Webb came to realize that if the pilot wasn’t properly trained, the SAS could actually worsen the instability. The problem was that the system could get into a feedback loop with the human pilot. Not understanding why the nose was starting to go down, the pilot would pull up, to which the SAS would respond by pushing down. Since each has a lag in their response time, they wind up chasing one another, causing the plane to enter a series of increasingly steep climbs and dives.
Recent press accounts have focused on the fact that the ill-fated Ethiopian Airlines and Lion Air planes were equipped with the MCAS, which could be misled if a single sensor returned faulty readings. This would cause it to kick and lower the nose even when the plane wasn’t nose-high. The pilot’s effort to fight the runaway system would cause the plane to porpoise.

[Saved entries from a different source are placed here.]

First-principles data

ordered AlTe0.25Se0.25S0.5 in P3m1, under 1.5 GPa by rVV10 => orientationally averaged effective hole mass (harmonic average) 0.312 m_0
BaNiS2 in P4/nmm, under uniaxial strain of -1% in the [001] direction by PBE => volume per atom 21.8 Å3/atom; vs experiment: unstrained BaNiS2 (P4/nmm): volume 21.82 Å³/atom (diffraction)
SnS2 in Fd-3m, under uniaxial strain of -1% in the [110] direction by WC => calculated VBM–CBM gap 1.08 eV; vs experiment: unstrained SnS2 (berndtite, P-3m1): band gap 2.1 eV
Ba2TiVS6 in P-3m1 by LDA (remark: doubtful) => near-Fermi-level density of states (DOS, window half-width ≈ 0.2 eV) 0.335 states/eV per atom, largest local spin magnetic moment μ_spin 0.064 Bohr magnetons, spin polarisation near the Fermi level 26.11 %
α-Ga2O3, -1.6% biaxial strain parallel to (0001) by PBEsol => unit-cell edge length a 4.926 Å, c-axis lattice parameter 13.63 Å, density ρ 6.522 g/cm^3, average nearest-neighbor distance ⟨d_NN⟩ 1.916 Å, minimum distance from O to its nearest neighbors 1.916 Å, d_max from O to its first coordination shell 2.067 Å; vs experiment: unstrained Ga2O3 (alpha, R-3c): density 6.44 g/cm³; unstrained Ga2O3 (α (corundum), R-3c): a = 4.982, c = 13.433 Å
ordered Mg0.25Zn0.75O in Pmm2, under 20 GPa by PBE => volume per atom 11.0 Å3/atom
Ru2P in Pnma, +0.5% biaxial strain parallel to (001) by r2SCAN => near-Fermi-level density of states (DOS, window half-width ≈ 0.4 eV) 0.854 states/eV per atom
TlCr2CoO6 in C2/m by PBE+U => calculated k-mesh bandgap (can be wider than the actual bandgap, values under 0.1 eV given as 0) 1.20 eV
CuInW2O8 in P2, under uniaxial strain of -1% in the [001] direction by PBEsol (remark: doubtful) => average electron effective mass 1.93 m_0
cubic perovskite CsCdF3 in Pm-3m, under uniaxial strain of +3.6% in the [001] direction by r2SCAN => volume per atom 18.4 Å3/atom
SnSSe, 2D sheet, lattice fixed to that of PtSSe by PBE => calculated lowest direct band-gap energy E_dir 0.980 eV
NaVO2 in C2/m by LDA+U => calculated VBM–CBM gap 1.67 eV
WSe3 in P6/mmm by r2SCAN => bulk modulus 63 GPa
BaSrHf2O6 in P4/mmm by AM05 => calculated lowest direct band-gap energy E_dir 3.925 eV
SnGe2Si3N8 in Pm by HSE06@PBE => calculated VBM–CBM gap 3.76 eV
LaRhSi3 in I4mm by PW91 => heat of formation -0.82 eV atom⁻¹
ordered Hf0.125Ti0.875Si in Cm, uniaxial [010] strain of -2.4%, laterally clamped by PET-OMat-S (machine-learned potential) => strain energy per atom 7.133 meV/atom, σ (uniaxial, tension positive) -6.381 GPa
CrNbS4 in P-6m2 by optB88-vdW (remark: doubtful) => near-Fermi-level density of states (DOS, window half-width ≈ 0.2 eV) 0.502 states/eV per atom
SnGe2 in P3m1 by rSCAN (remark: doubtful: it includes the strain energy of another functional's geometry) => heat of formation 0.05 eV atom⁻¹
HfZrN2 in P-6m2, +1.6% biaxial strain in the (0001) plane, other dimensions held by LDA => near-Fermi-level density of states (DOS, window half-width ≈ 0.2 eV) 0.250 states/eV per atom, strain energy per atom 12.03 meV/atom, average in-plane stress (σ_xx + σ_yy)/2 (tensile > 0) 10.76 GPa
CrFeBi2 in P-3m1 by PBE => net magnetic moment μ 1.16 μB/atom
Bi3Sb3SeS2Te6, 2D sheet, biaxial in-plane strain ε = -0.8% by GLLB-SC => calculated lowest direct band-gap energy E_dir 1.650 eV
Ba10InAl10Pb in Pmm2 by PBEsol => near-Fermi-level density of states (DOS, window half-width ≈ 0.4 eV) 0.572 states/eV per atom
ordered Ga0.5Al0.5N in P3m1, under uniaxial strain of +1% in the [0001] direction by PBEsol => lowest zone-centre optic mode frequency (negative when imaginary) 180.4 cm^-1, average electronic part of the relative permittivity 5.156, isotropically averaged refractive index n(λ → ∞) 2.271, extraordinary minus ordinary refractive index 0.048; vs experiment: Ga0.5Al0.5N (alloy, P63mc): electronic permittivity 4.4 (film, in the basal plane, infrared ellipsometry)
Tl2CO in P3m1, lattice fixed to that of In2CO by optB86b-vdW => near-Fermi-level density of states (DOS, window half-width ≈ 0.2 eV) 0.196 states/eV per atom, avg. Fermi velocity v_F 5.181 10⁵ m/s
BaSrIrO4 in I4mm by SevenNet-l3i5 (machine-learned potential) => lowest zone-centre optic mode frequency (negative when imaginary) 58.60 cm^-1
VMo4 in Fmmm, uniaxial [100] strain of -4.5%, laterally clamped by PBE => near-Fermi-level density of states (DOS, window half-width ≈ 0.2 eV) 0.578 states/eV per atom, strain energy per atom 48.89 meV/atom, σ (uniaxial, tension positive) -23.27 GPa
TiNI, 2D sheet, uniaxial ε = +2% along the shortest lattice translation by PBEsol => in-plane transverse strain -0.478 %
CsInHf2O6 in P4/mmm, under 3 GPa by PBE => calculated lowest direct band-gap energy E_dir 0.508 eV
Cu2O in Pn-3m by MACE-MPA-0 (machine-learned potential) (remark: without LO-TO splitting) => top zone-centre optical mode 596 cm^-1; vs experiment: highest zone-centre phonon 79 meV (Γ4- (Γ15-) mode)
Ta3Nb3Sn2 in Pmm2 by PET-OMat-S (machine-learned potential) => volume per atom 18.9 Å3/atom
AgCu3O2 in R-3m by LDA => volume per atom 13.1 Å3/atom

Webb believes that this kind of up-and-down motion can take place even when the system is functioning as designed. He has looked at several accidents involving the Cheyenne, “and it’s a classic picture. It looks like the airplane’s on a roller-coaster ride before it crashes. The pilots just get behind the input necessary to stabilize the airplane. They’re fighting it.”
On Wednesday, Boeing revealed the list of fixes it planned for the 737 Max. One was that the MCAS will henceforth take input from two sensors instead of just one. If the sensors disagree, the system will disable itself.

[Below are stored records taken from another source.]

Calculated properties

| formula | symmetry | case | theory | remark | result | lab value |
|---|---|---|---|---|---|---|
| ordered Ga0.25Al0.75Sb | Amm2 | - | DFT (PBEsol) | - | a-axis lattice constant 4.358 angstrom; length of lattice vector b 8.708 angstrom; cell length c 12.29 angstrom; ρ_calc 4.539 g/cm³; mean nearest-neighbour distance 2.661 angstrom | - |
| HfSSe | - | sheet | DFT (PBEsol) | - | electron affinity (EA) 5.1 eV | - |
| NbW2Ge3Si3 | I4mm | +2% biaxial strain in the (100) plane, other dimensions held | r2SCAN+rVV10 | - | DOS within ~0.2 eV of EF 0.242 states/eV per atom | - |
| Zr3W3Al2C4 | P3m1 | - | SCAN | - | formation energy from the elements -0.4 eV/atom | - |
| AsAlNP | R3m | - | DFT (LDA) | - | arithmetic mean of the Voigt and Reuss shear moduli 27.67 GPa; Hill Young's modulus EH 75.74 GPa; C11 140.4 GPa; C12 122.6 GPa; C13 42.60 GPa; C33 172.8 GPa | - |
| CoNi3Si4 | R3 | - | DFT (PBEsol) | - | formation energy from the elements -0.6 eV/atom | - |
| AgAu3O2 | R-3m | +1.5% biaxial strain in the (0001) plane | DFT (PBEsol) | - | a-axis lattice constant 6.086 angstrom; cell length c 9.742 angstrom; ρ_calc 11.65 g/cm³; mean nearest-neighbour distance 2.059 angstrom; shortest Ag–X distance (X in the first shell) 2.250 angstrom; d_max from Ag to its first coordination shell 2.250 angstrom | - |
| BaTiO3 | I4/m | +1% biaxial strain in the (001) plane | AM05 | doubtful | electron effective mass 2.19 m0 | unstrained BaTiO3 (P4mm): electron mass = 6.5 m_e |
| Na2Li2SSe | R3m | - | SevenNet-0 (machine-learned potential) | - | arithmetic mean of the Voigt and Reuss shear moduli 8.60 GPa; Hill Young's modulus EH 23.41 GPa; C11 37.22 GPa; C12 21.46 GPa; C13 23.62 GPa; C33 40.39 GPa | - |
| Ge2BiSb3Te8 | R3m | +0.5% biaxial strain in the (0001) plane | DFT (PBE) | - | εzz (z normal to the (0001) plane) -0.548 % | - |
| Al2TaNbO8 | Cm | -1% biaxial strain in the (001) plane | HSE06@PBE | - | theoretical energy gap 5.2 eV | - |
| Sn2GeSiO8 | Cmmm | -2% uniaxial strain along [010] | DFT (PBEsol) | - | d_max from Si to its first coordination shell 1.841 angstrom; mean ε_trans 0.190 % | - |
| CaHf2O5 | Cmcm | -0.75% biaxial strain in the (001) plane | MACE-MPA-0 (machine-learned potential) | - | atomic volume 15 A^3/atom | - |
| CaCdO2 | P4/mmm | - | DFT (PBE) | - | atomic volume 14 A^3/atom | - |
| Hf2MoWSi8 | C222 | on the lattice of Ti2MoWSi8 | TPSS | - | DOS within ~0.4 eV of EF 0.294 states/eV per atom | - |
| Ga2CS | P3m1 | +3.6% biaxial strain in the (10-10) plane, other dimensions held | DFT (PBEsol) | - | wavenumber of the lowest-lying optical phonon at the Brillouin zone centre (negative if imaginary) 98.43 cm-1 | - |
| μ-Nb6Co7 | R-3m | +3% biaxial strain in the (0001) plane | DFT (PBEsol) | - | DOS within ~0.4 eV of EF 1.234 states/eV per atom; near-EF spin polarization -7.47 %; largest atomic spin magnetic moment 1.137 μB; E_strain 28.10 meV/atom; average in-plane stress (σxx + σyy)/2 (tensile > 0) 11.19 GPa | - |
| Pb2TiSnO6 | P4/mmm | - | PW91 | - | hole effective mass mh* harmonically averaged over directions 0.486 m0 | - |
| W2MoN3 | P-6m2 | +2% biaxial strain in the (0001) plane, other dimensions held | DFT (PBEsol) | - | DOS within ~0.2 eV of EF 0.557 states/eV per atom; E_strain 20.67 meV/atom; average in-plane stress (σxx + σyy)/2 (tensile > 0) 15.72 GPa | - |
| Sr2ZrHfO6 | Amm2 | at 6 GPa | DFT (PBEsol) | - | electron effective mass 0.53 m0 | - |
| PbBr2 | - | freestanding sheet | DFT (PBEsol) | - | ionization energy 6.9 eV | - |
| GeSi2N4 | Pm | +3% biaxial strain in the (001) plane | MACE-MPA-0 (machine-learned potential) | - | atomic volume 12 A^3/atom | - |
| WN2 | P63/mmc | - | DFT (PBEsol) | - | C33 1015 GPa; C44 240.8 GPa; VRH Poisson's ratio 0.240; longitudinal wave velocity of the polycrystalline aggregate 7.503 km/s; isotropic aggregate VS 4.387 km/s; θD from elastic constants 685.3 K | - |
| rock salt LiF | - | at 10 GPa | DFT (LDA) | doubtful | hole effective mass mh* harmonically averaged over directions 2.176 m0 | - |
| MgZnSe2 | Cm | -1.6% biaxial strain in the (100) plane | HSE06@PBE | - | theoretical smallest direct gap 2.993 eV | - |
| kieserite-type MgH2SeO5 | - | -1.5% uniaxial strain along [010] | PBE+D3(BJ) | - | theoretical energy gap 3.3 eV | - |
| Au2PdIn | P4/mmm | -2% biaxial strain in the (001) plane | DFT (PBEsol) | - | DOS within ~0.2 eV of EF 0.421 states/eV per atom; average vF 7.117 10⁵ m/s; E_strain 2.877 meV/atom; average in-plane stress (σxx + σyy)/2 (tensile > 0) -1.276 GPa | - |
| Al7P3As2Sb2 | R3m | - | DFT (LDA) | - | theoretical energy gap 0.3 eV | - |
| Al3PAs2 | I-4m2 | - | DFT (PBEsol) | - | atomic volume 22 A^3/atom | - |
| La-123 (Ba2LaCu3O7) | - | +1.6% biaxial strain in the (001) plane, other dimensions held | DFT (PBEsol) | - | mean nearest-neighbour distance 2.121 angstrom; shortest O–X distance (X in the first shell) 1.854 angstrom; d_max from O to its first coordination shell 2.005 angstrom | - |
| rock salt HfC | - | - | AM05 | - | DOS within ~0.2 eV of EF 0.143 states/eV per atom | - |
| ordered SnS1.25Se0.75 | R3m | - | MACE-MPA-0 (machine-learned potential) | without LO-TO splitting | highest-frequency Γ mode without LO–TO splitting 298 cm-1 | - |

compound	symmetry	theory	remark	Cu$_{2}$InGaTe$_{4}$–Li$_{2}$InGaTe$_{4}$ mixing energy (I$\bar{4}$ endmembers as reference) [meV atom⁻¹]
Cu1 Ga1 In1 Li1 Te4	I$\bar{4}$, No. 82	TPSS	doubtful: it includes the strain energy of another functional's geometry	9.053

Webb believes that, based on his experience with the Cheyenne, these fixes won’t eliminate the plane’s predilection for roller-coastering. Even if Webb is wrong, and the 737 Max is safe so long as its MCAS is working as intended, that still leaves another problem. A single malfunctioning sensor will cause the system to turn off, thus putting the plane back in the condition that the FAA deemed too unstable to grant an airworthiness certificate.

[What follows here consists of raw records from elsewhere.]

Q: What does DFT-PBEsol give for CdZn7S8 (space group P3m1)?
A: The ΔH<sub>f</sub> is -0.78 eV per atom.

Task: estimate the SevenNet-0 (machine-learned potential) result for orthorhombic LiAgIn<sub>2</sub>Se<sub>4</sub> (space group No. 39).
Answer: ΔH<sub>f</sub> -0.62 eV per atom

Q: What does SCAN give for hexagonal BaSb (space group No. 194) (remark: doubtful: it includes the strain energy of another functional's geometry)?
A: The ΔH<sub>f</sub> is -1.11 eV per atom.

Q: What does hybrid DFT (HSE06) give for cubic CaLaLiIn (space group No. 215) (remark: doubtful: it includes the strain energy of another functional's geometry)?
A: The ΔH<sub>f</sub> is -0.35 eV per atom.

Q: What does DFT-PBEsol give for B7N3Sb2As2 (space group P1)?
A: The ΔH<sub>f</sub> is 0.21 eV per atom.

Task: estimate the PET-OMat-S (machine-learned potential) result for monoclinic MnRuIr<sub>4</sub> (space group No. 10).
Answer: ΔH<sub>f</sub> -0.07 eV per atom

Task: estimate the DFT (LDA) result for hexagonal RbKNaAs (space group No. 186).
Answer: ΔH<sub>f</sub> -0.40 eV per atom

Q: What does DFT (r2SCAN) give for rhombohedral HfZrNbN<sub>2</sub> (space group No. 160)?
A: The ΔH<sub>f</sub> is -1.53 eV per atom.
Calculations on a slab model of the orthorhombic Pca21 Hf0.5Zr0.5O2 (100) surface (free-standing, 6 cation layers) (3 H2O adsorbed for every 26 Å² of each face, alternately stacked Hf and Zr planes, polar direction parallel to c) with r²SCAN+rVV10 (remark: not checked against measurements) yield a mean Bader charge of H2O bound to no cations (at the polarization's negative face) of -0.02 e.
Calculations on a slab model of the orthorhombic Pca21 HfO2 (101) surface (free-standing, 8 cation layers) (polar c axis, 36 Å² surface cell with 3 H2O adsorbed per face and 1 H⁺ moved from the P+ face to the P− face) with r²SCAN+rVV10 (remark: not checked against measurements) yield a mean Bader charge of H2O bound to no cations (at the polarization's negative face) of -0.01 e, an average cation–H2O bond length for 1-fold coordinated H2O on the negative polar surface of 2.23 Å and a mean net charge from Bader analysis of H2O with 1 cation neighbour on the polarisation's negative face of 0.01 e.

{"compound": "AgCuTcCl6", "space_group": "R3", "method": "r2SCAN+SOC", "remark": "doubtful: it includes the strain energy of another functional's geometry", "ΔE_f [eV per atom]": -0.71}
{"compound": "LiCrNbO4", "space_group": "P4322", "method": "GGA-PBEsol", "magnetic moment [μB/atom]": 0.53}
{"compound": "PbMgFeH6", "space_group": "F-43m", "method": "GGA-PBEsol", "hole effective mass m_h* harmonically averaged over directions [m₀]": 2.593}
{"compound": "NaAuTe", "space_group": "P4/nmm", "method": "PBE+SOC", "minimum optical phonon frequency ω_min at the Γ point (imaginary modes negative) [cm^-1]": -35.49}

There is a straightforward solution for all the 737 Max’s problems: to reduce the plane’s pitch up tendency, Boeing could lengthen the landing gear and move the engines further back under the wing; and to increase stability, it could increase the size of the tail. There’s a reason that Boeing doesn’t want to do that. “It would be considered a new aircraft,” explains Garrison.
The whole point of the 737 Max is that, for all its changes and improvements, from the FAA’s perspective, it’s still technically a 737. From a design, testing, and certification perspective, it’s cheaper to update an old design than field a brand-new one. It cost Boeing an estimated $2 billion to $3 billion to bring the 737 Max to market, compared with approximately $10 billion to $12 billion to create a brand-new plane. And legacy airplanes are more attractive to airlines because they don’t have to retrain their pilots.
There’s only so far you can keep updating a venerable design, though. Boeing knows this. In the mid-aughts, it launched a project to consider a clean-sheet replacement for the 737 that would be ready to fly sometime between 2012 and 2015. In the end, though, it scrapped that approach. When Airbus rolled out an update to its own version of the narrow-body aircraft, the A320neo, in 2010, Boeing was forced to respond. Its answer was the Rube Goldberg contraption it has today.
Maybe Boeing’s luck will change and the world will come around to the view that while it may not be perfect, the 737 Max is good enough. Maybe Boeing will go on to fill all the 5,000 orders currently on the books, and who knows, maybe add a few thousand more on top. What will be the result of this rosy scenario? The skies filled with the better part of a trillion dollars’ worth of could-be-better airplanes, when the company could have taken some small fraction of that time and money and just built an aircraft worthy of the Boeing name.